The Bolshoy Kamenny Bridge over the Moscow River

Bleak. Cheerless. Gloomy. Darkly intimidating.

As a boy, growing up in cold-war America, that’s what I knew of Russia. That and the bomb shelters where we were all going to live when Khrushchev quit pounding his shoe on the podium and began pressing buttons.

Imagine, then, my surprise when I arrived in Moscow and found a city of rampant capitalism and sublime beauty. Google rather than gulags. Lamborghinis rather than Ladas. Marks and Spencer rather than Marx and Lenin. And all around, a city as beautiful as any I’ve seen. This is the Moscow in which we have been living for the past four days.

We have been housed aboard the ship, docked in the Moscow Canal. Viking provides buses into Red Square every day, along with tours and concerts should we desire them. We’ll leave Moscow later today, headed downriver for St. Petersburg.

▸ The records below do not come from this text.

According to CCSD(T)//ωB97X-D3(BJ), the PH3⁺ + Ni(CO)2 + 2e⁻ fragmentation channel of gas-phase Ni(CO)2(PH3) under electron impact (remark: not checked against measurements; some of this molecule's thresholds have a large triples correction) has a thermochemical threshold energy at 0 K of 11.03 eV.
At the CCSD(T)//ωB97X-D3(BJ) level, the gas-phase ion-pair formation e⁻ + TiCl3(NHMe) → TiCl3⁻ + NHMe⁺ (rearranged) + e⁻ (remark: not checked against measurements; some of this molecule's thresholds have a large triples correction) shows a thermochemical threshold energy at 0 K of 7.50 eV.
According to CCSD(T)//ωB97X-D3(BJ), the appearance of Cl⁺ from gaseous TiCl(OH)2 under electron impact (co-products: Ti(OH)2 + 2 e⁻) (remark: not checked against measurements) has a thermochemical threshold energy at 0 K of 17.83 eV.
According to ωB97M-V//ωB97X-D3(BJ), the RuH(CO)⁻ + H dissociation channel of electron attachment to an isolated RuH2(CO) molecule (remark: not checked against measurements; a ground state's spin is unsure) has a thermochemical threshold energy at 0 K of 1.84 eV.
According to r2SCAN-D4//ωB97X-D3(BJ), the gas-phase dissociative electron attachment e⁻ + Ti(NMe2)2(OH)2 → Ti(NMe2)(OH)2 + NMe2⁻ (remark: not checked against measurements) has a thermochemical threshold energy at 0 K of 2.69 eV.
According to r2SCAN-D4//ωB97X-D3(BJ), the MoOClI⁻ + O dissociation channel of electron attachment to an isolated MoO2ClI molecule (remark: not checked against measurements) has a thermochemical threshold energy at 0 K of 4.36 eV.
According to B2GP-PLYP-D3(BJ)//ωB97X-D3(BJ), the gas-phase dissociative ionization e⁻ + Me2C=CH2 → CH3C(CH)CH3⁺ (rearranged) + H + 2 e⁻ (parent molecule: isobutene) (remark: this method's mean absolute error is over its lab check's limit) has a thermochemical threshold energy at 0 K of 11.76 eV.
At the PBE0-D3(BJ)//ωB97X-D3(BJ) level, the MoCl4⁻ + I dissociation channel of electron attachment to an isolated MoCl4I molecule (remark: not checked against measurements) shows a thermochemical threshold energy at 0 K of -2.00 eV.
At the r2SCAN-D4//ωB97X-D3(BJ) level, the WBr⁻ + Cl dissociation channel of electron attachment to an isolated WClBr molecule (remark: not checked against measurements; a ground state's spin is unsure) shows a thermochemical threshold energy at 0 K of 3.21 eV.
At the CCSD(T)//ωB97X-D3(BJ) level, the electron-impact fragmentation of HONO gas into the positive ion NO⁺ and the negative ion OH⁻ (parent molecule: nitrous acid) (remark: not checked against measurements) shows a thermochemical threshold energy at 0 K of 9.44 eV.
According to ωB97M-V//ωB97X-D3(BJ), the gas-phase dissociative ionization e⁻ + RuI2(CO)4 → RuI2(CO)3⁺ (rearranged) + CO + 2 e⁻ (remark: not checked against measurements) has a thermochemical threshold energy at 0 K of 9.54 eV.
According to ωB97M-V//ωB97X-D3(BJ), the gas-phase ion-pair formation e⁻ + SnH2Et → SnH2⁻ + C2H5⁺ + e⁻ (remark: not checked against measurements) has a thermochemical threshold energy at 0 K of 8.40 eV.
According to ωB97M-V//ωB97X-D3(BJ), the gas-phase dissociative ionization e⁻ + CuCl(thf) → CuCl + THF⁺ + 2 e⁻ (thf: tetrahydrofuran) (remark: not checked against measurements) has a thermochemical threshold energy at 0 K of 10.62 eV.
According to PBE0-D3(BJ)//ωB97X-D3(BJ), the gas-phase dissociative electron attachment e⁻ + GaBr3(NCMe) → GaBr2(NCMe)⁻ (as loosely held pieces) + Br (NCMe: acetonitrile) (remark: not checked against measurements) has a thermochemical threshold energy at 0 K of 0.71 eV.
At the ωB97M-V//ωB97X-D3(BJ) level, the gas-phase dissociative electron attachment e⁻ + NHtBu → tBu + NH⁻ (parent molecule: tert-butylaminyl radical) (remark: not checked against measurements) shows a thermochemical threshold energy at 0 K of 2.99 eV.
At the r2SCAN-D4//ωB97X-D3(BJ) level, the gas-phase dissociative ionization e⁻ + SnMe3(CH2Ph) → SnMe3⁺ + CH2Ph + 2 e⁻ (remark: not checked against measurements) shows a thermochemical threshold energy at 0 K of 8.62 eV.
According to r2SCAN-D4//ωB97X-D3(BJ), the gas-phase ion-pair formation e⁻ + tBuCOOH → (CH3)2CC(O)OH⁺ (rearranged) + CH3⁻ + e⁻ (parent molecule: pivalic acid) (remark: not checked against measurements) has a thermochemical threshold energy at 0 K of 10.26 eV.
According to B2GP-PLYP-D3(BJ)//ωB97X-D3(BJ), the process e⁻ + InH3(NH3) → InH3⁻ + NH3 (DEA, gas phase) (remark: not checked against measurements) has a thermochemical threshold energy at 0 K of 0.25 eV.
At the PBE0-D3(BJ)//ωB97X-D3(BJ) level, the gas-phase dissociative ionization e⁻ + Hacnac → CH3C(O)CHC(CH3)NH⁺ (rearranged) + CH3 + 2 e⁻ (parent molecule: 4-methylamino-3-penten-2-one) shows a thermochemical threshold energy at 0 K of 10.96 eV.
According to ωB97M-V//ωB97X-D3(BJ), the gas-phase dissociative ionization e⁻ + ZrF4(NHMe2) → ZrF4⁺ + HNMe2 + 2 e⁻ (remark: not checked against measurements) has a thermochemical threshold energy at 0 K of 14.95 eV.
At the B2GP-PLYP-D3(BJ)//ωB97X-D3(BJ) level, the gas-phase dissociative ionization e⁻ + TiCpH3 → TiH3 + Cp⁺ + 2 e⁻ (remark: not checked against measurements) shows a thermochemical threshold energy at 0 K of 12.34 eV.
According to B2GP-PLYP-D3(BJ)//ωB97X-D3(BJ), the gas-phase dissociative ionization e⁻ + GeMe2Cl2 → GeMeCl2⁺ + CH3 + 2 e⁻ (remark: not checked against measurements) has a thermochemical threshold energy at 0 K of 10.98 eV.
According to ωB97M-V//ωB97X-D3(BJ), the gas-phase dissociative ionization e⁻ + SiF3(dmp) → SiF2(dmp) + F⁺ + 2 e⁻ (dmp: 3-dimethylaminopropyl) (remark: not checked against measurements) has a thermochemical threshold energy at 0 K of 24.34 eV.
According to CCSD(T)//ωB97X-D3(BJ), dissociative electron capture by gaseous C2F5Cl to give CF3CFCl + F⁻ (parent molecule: chloropentafluoroethane) (remark: not checked against measurements) has a thermochemical threshold energy at 0 K of 1.63 eV.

It’s those trips to Red Square that have astounded me. Red Square, after all, is the place where goose-stepping soldiers and lurking missiles used to parade, filling our 21-inch screens with fear and loathing of the Communist regime. Today, Red Square is packed with tourists, pickpockets, and kiosks selling fur caps. The closest thing to a weapon here is a selfie stick (and there are plenty of those).

And so, with this post, I present a few pictures of Red Square as it appears today. St. Basil’s Cathedral and the Kremlin wall, Iverskaya Chapel and the Resurrection Gate, Lenin’s Tomb and — I’m sure you’ll hear more about this when Louise takes the reins — the colossal GUM department store.